Social change is a term that can be interpreted in a number of ways. According to Arjun Shekhar, one of the founding members of ComMutiny – the Youth Collective, change is all about the way we look at narratives and our narrative needs to shift from becoming active participants rather than passive spectators in the democracy. ‘Be a Jagrik! Samvidhan Live !… Live the SDGs’ sets a perfect example for this. It works because the adolescents and the youth who are  performing the tasks in the game not only understand the notion of privilege, power and purity intellectually but engage in real life experiences bringing the language of the Constitution to life; they build a personal connect to something that plays a role in their own lives.

They engage in individual as well as group tasks related to the Constitutional rights and duties. It often makes them challenge their own boundaries and reflect deeply about their own identity and the society around them.

“I had some perceptions and doubts about Muslims. One of the tasks that I had to do during the game along with my partner Sufiya was to visit religious spaces of different faiths, this also led to a conversation between Sufiya and I about our faiths and she explained various dimensions of Islam to me. Although I had known Sufiya earlier, this conversation had never opened up.”

Another initiative by ComMutiny that generates such dialogues was ‘Samjho Toh: Friendship Beyond Borders,’ that got young people from diverse backgrounds to come together and build cross-cultural friendships. Such initiatives facilitate the process of opening up conversations and create a space to understand the ‘other.’
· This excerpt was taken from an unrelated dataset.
that many free carriers. The change in the force constants is cut off beyond the nearest atoms, in every method alike. Against r²SCAN's own forces for a frozen sound wave, on ten dopants, that put the bonds' part of the scattering off by about 10% in the middle of the acoustic band, and by a typical factor of 1.5 (2.7 at worst) at the lowest frequencies tested, either way. Against published calculations of 12 defects, r²SCAN's added resistivity is within 35% for nine. For three shallow dopants it's about two to five times smaller than theirs, which we haven't explained."}, "results": {"r²SCAN": {"mean_conductivity_at_300_K_without_free_carriers_W_per_m_K": {"pure": 106, "1e17 per cm³": 105, "1e18 per cm³": 100, "1e19 per cm³": 81.3, "1e20 per cm³": 42.8, "1e21 per cm³": 14.4}, "defects_per_cm3_that_lower_it_by": {"a tenth": 2.5e+18, "half": 5.7e+19}, "with_1e20_defects_per_cm3": {"fall_at_300_K_percent": 60, "added_thermal_resistivity_at_300_K_m_K_per_kW": 14, "conductivity_at_300_K_with_part_of_the_scattering_W_per_m_K": {"the change of mass alone": 47.7, "the change of the bonds alone": 74.1}, "other_conductivities_W_per_m_K": {"at 200 K": {"pure": 192, "with_defects": 58.4}, "at 400 K": {"pure": 72.7, "with_defects": 34.5}, "at 600 K": {"pure": 43.6, "with_defects": 24.9}, "with boundaries that limit free paths to 20 nm, at 300 K": {"pure": 14.5, "with_defects": 10.5}, "with boundaries that limit free paths to 100 nm, at 300 K": {"pure": 37.4, "with_defects": 19.8}, "with boundaries that limit free paths to 1000 nm, at 300 K": {"pure": 76.1, "with_defects": 30.2}}, "below_which_half_of_the_heat_is_carried_by_relaxation_times_at_300_K": {"frequency_THz": {"pure": 3.4, "with_defects": 3.7}, "free_path_nm": {"pure": 190, "with_defects": 92}}, "mean_scattering_rates_of_phonons_at_300_K_per_ns": {"1 THz": {"by_the_defects": 0.54, "by_their_mass_alone": 0.42, "by_their_bonds_alone": 0.041, "in_the_pure_crystal": 2.7}, "1.5 THz": {"by_the_defects": 4.9, "by_their_mass_alone": 3.0, "by_their_bonds_alone": 0.23, "in_the_pure_crystal": 5.4}, "2 THz": {"by_the_defects": 56, "by_their_mass_alone": 17, "by_their_bonds_alone": 0.94, "in_the_pure_crystal": 6.8}, "3 THz": {"by_the_defects": 120, "by_their_mass_alone": 220, "by_their_bonds_alone": 13, "in_the_pure_crystal": 25}, "4 THz": {"by_the_defects": 100, "by_their_mass_alone": 76, "by_their_bonds_alone": 84, "in_the_pure_crystal": 40}, "6 THz": {"by_the_defects": 100, "by_their_mass_alone": 51, "by_their_bonds_alone": 67, "in_the_pure_crystal": 56}}}, "resonance": {"frequency_THz": 2.4}, "the_guest's_neighbours": [{"to": "4 Al", "distance_Å": 2.53, 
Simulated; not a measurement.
{"formula": "CaIrO3", "space_group": "Cmcm", "property": "relaxed structure and ground state", "method": {"name": "RPBE", "program": "dft", "in_general": "The crystal is relaxed with density functional theory in a plane-wave PAW code, using RPBE, a GGA functional, with spin. DFT starts from a learned potential's guess (PET-MAD or PET-OMat) where that lies near the starting structure, and from the starting structure too where the guess goes far. A few collinear magnetic orders are tried wherever a moment survives, and the relaxation keeps the starting symmetry unless such an order lowers it. All this is at 0 K, for perfectly ordered crystals, without zero-point energy, spin–orbit coupling, a Hubbard U or long-range dispersion forces.", "caveats": ["The ground state's runs didn't search the filling of the open d or f shell, so a state of lower energy, perhaps with a gap, may have been missed."]}, "values": {"volume_Å3_per_atom": 11.95, "density_g_per_cm3": 7.79, "formation_energy_eV_per_atom": -1.496, "band_gap_eV": 0.0, "magnetic_order": "antiferromagnetic", "net_spin_moment_μB_per_formula_unit": 0.0, "largest_atomic_spin_moment_μB": 0.38}, "structure": {"cell": {"a": 3.229, "b": 9.994, "c": 7.408}, "sites": [["Ca", "4c", 0, 0.2503, 0.25], ["Ir", "4a", 0, 0, 0], ["O", "4c", 0, 0.9226, 0.25], ["O", "8f", 0, 0.3759, 0.5494]], "relaxed_in": "RPBE", "starting_structure": "a measured one from the Crystallography Open Database", "before_relaxation": {"space_group": "Cmcm", "cell": {"a": 3.136, "b": 9.884, "c": 7.299}, "sites": [["Ca", "4c", 0, 0.2504, 0.25], ["Ir", "4a", 0, 0, 0], ["O", "4c", 0, 0.925, 0.25], ["O", "8f", 0, 0.3728, 0.5504]]}}, "measured": ["Measured at 293 K: a = 3.136 Å, b = 9.884 Å and c = 7.299 Å (Martin et al., American Mineralogist, 2007; COD 9010357). The relaxed volume is 5.7% larger. In the measured cell, the relaxed fractional coordinates put every atom within 0.04 Å of its measured place."], "notes_on_the_results": {"notes": ["Relaxed CaIrO₃: space group Cmcm, 10 atoms in the primitive cell, 11.95 Å³ per atom, 7.79 g/cm³", "Neighbours: Ca has 8 O (2 at 2.36, 4 at 2.53 and 2 at 2.55 Å) [1 more O at 3.28 Å]. Ir has 6 O (2 at 2.01 and 4 at 2.07 Å) [IrO₆ octahedron, angles 77 to 103°]. O1 has 2 Ir at 2.01 Å (135° apart) and 2 Ca at 2.36 Å. O2 has 2 Ir at 2.07 Å (103° apart) and 3 Ca (2 at 2.53 and 1 at 2.55 Å). The shortest Ca–Ir distance is 3.11 Å, Ca–Ca 3.23 Å and Ir–Ir 3.23 Å.", "Formation energy: −1.496 eV per atom, from fcc Ca (space group Fm-3m), fcc Ir (space group Fm-3m) and O₂ molecules.", "Magnetism: antiferromagnetic, with no net moment. Spins are parallel out to 3.23 Å, and opposed in half of the Ir–Ir pairs at 3.70 Å and in half at 4.91 Å. The spins form (001) layers 3.7 Å apart, two up and two down. The moments within atomic spheres, whose radii are about 0.4 of each atom's shortest bond and so grow with it, are Ir ±0.38; O1 ±0.13 and 0.00; O2 ±0.08 μB.", "This is the lowest state found from 11 collinear starts. On the structure relaxed from parallel spins, rougher runs with fewer k-points give the states these energies in meV per Ir, by the share of Ir–Ir pairs that are opposed: none at 3.23 Å, half at 3.71 Å and all at 5.24 Å, −5.3; this order (none at 3.23 Å, half at 3.71 Å and none at 5.24 Å), −3.4; parallel, 0; none at 3.23 Å, none at 3.71 Å and all at 5.24 Å, +0.5; all at 3.23 Å, half at 3.71 Å and half at 5.24 Å (0.2 μB on Ir), +16.0. With each relaxed and with the full k-points, this state lies 7.4 meV per Ir below parallel spins. The order that is lowest in the list ends 0.2 meV per Ir above this one. The list leaves out further states, from +5.8 up.", "Band gap (RPBE): none, so it is a metal. The density of states at the Fermi level, averaged over about 0.1 eV, is 0.33 per eV per atom."]}, "run_times": {"this_calculation": ["RPBE single point, 17 runs: from 4 s (10 atoms, 162 k-points, light settings) to 28 s (20 atoms, 96 k-points, spin-polarised, light settings) on 4 vCPUs (AMD EPYC), summing to 3.4 min.", "RPBE single point, 4 runs (spin-polarised): from 10 s (10 atoms, 768 k-points) to 35 s (20 atoms, 384 k-points) on 16 vCPUs (AMD EPYC), summing to 71 s.", "RPBE relaxation, 4 runs (spin-polarised): from 13 s (10 atoms, 324 k-points, 6 steps) to 28 s (20 atoms, 192 k-points, 5 steps) on 16 vCPUs (AMD EPYC), summing to 77 s.", "RPBE relaxation (10 atoms, 324 k-points, 8 steps): 18 s on 4 vCPUs (AMD EPYC).", "RPBE single point with band energies (20 atoms, 384 k-points, bands at 188 k-points, spin-polarised): 51 s on 16 vCPUs (AMD EPYC).", "Together these used 68 vCPU-minutes."]}}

One of the components of the Jagrik journey is ‘Jamghat’ or the spaces where the Jagriks come together every week to reflect together and create meaning out of their experiences and connect them to the issues in their societies such as gender inequality, social inclusion, education, etc. as sustainable development goals, which is an important element of the game. It helps the youth to connect the change they see in themselves and their community to the larger role of these actions in the world. In this way, the game does not end with the task but leads to reflection and a bigger change in mentality.

Photo: Youth Collective/Facebook.

Such an initiative has a huge role to play in a democracy because the Constitution is a source of building a ‘common’ language, a language to bring different people and perspectives together, and a source to ensure social inclusion. For instance, in the light of the recent Sabarimala case, the judgement of Justice DY Chandrachud, which ran up to 165 pages, concluded that the prejudice against women based on notions of impurity and pollution associated with menstruation is a symbol of exclusion and is a form of untouchability, which is an anathema to constitutional values of liberty and dignity. A verdict like this would have been almost impossible to imagine without the language that the Constitution provides us with, a language in the face of bigotry and patriarchy.

So the next question that comes to mind is that how can this language be made more accessible? According to Arjun, a change in mindset cannot be hammered in. He says that, “We should stop calling it mindset first of all and call it ‘mind flow,’ and start experimenting with experiential methods of bringing about more language and symbolic literacy so that people can critically analyse various dimensions of our democracy- political, economic and social.”

Over the last 5 years, 35 ComMutiny member organisations have engaged with over 17,500 Jagriks across 17 states. The game is indeed facilitating the process of change through building multi-dimensional narratives, and creating experiences and gaming is a perfect way to imagine and spread change as it transcends the boundaries formed by economic, political and social constructs!